Yesterday’s reading in the excellent advent collection Watch for the Light was from William Willimon. Here’s an extract:

Charles Dickens’ story of Scrooge’s transformation has probably done more to form our notions of Christmas than St. Luke’s story of the manger. Whereas Luke tells us of God’s gift to us, Dickens tells us how we can give to others. A Christmas Carol is more congenial to our favorite images of ourselves. Dickens suggests that down deep, even the worst of us can become generous, giving people.
Yet I suggest we are better givers than getters, not because we are generous people but because we are proud, arrogant people. The Christmas story – the one according to Luke not Dickens – is not about how blessed it is to be givers but about how essential it is to see ourselves as receivers.
We prefer to think of ourselves as givers – powerful, competent, self-sufficient, capable people whose goodness motivates us to employ some of our power, competence and gifts to benefit the less fortunate. Which is a direct contradiction of the biblical account of the first Christmas. There we are portrayed not as the givers we wish we were but as the receivers we are.
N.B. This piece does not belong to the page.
Simulation summary

r²SCAN+rVV10 predicts that polar orthorhombic (Pca21) HfO2 with Sc on 6.25% of the cation sites and compensating vacancies on 1.56% of the O sites ((001) thin film under -1% epitaxial strain, equal biaxial, one Hf30Sc2O63 SQS supercell, single-domain, Cartesian 1 along the longest lattice vector of the polar cell, 3 along +P with fluorite as the zero of polarization) (remark: not checked against measurements) has an effective piezoelectric coefficient d33,f of a clamped film along the film normal of -2.30 pm/V.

This strange story tells us how to be receivers. The first word of the church, a people born out of so odd a nativity, is that we are receivers before we are givers. Discipleship teaches us the art of seeing our lives as gifts. That’s tough, because I would rather see myself as a giver. I want power – to stand on my own, take charge, set things to rights, perhaps to help those who have nothing. I don’t like picturing myself as dependent, needy, empty-handed.
It’s tough to be on the receiving end of love, God’s or anybody else’s. It requires that we see our lives not as our possessions, but as gifts. “Nothing is more repugnant to capable, reasonable people than grace,” wrote John Wesley a long time ago.
This is often the way God loves us: with gifts we thought we didn’t need, which transform us into people we don’t necessarily want to be.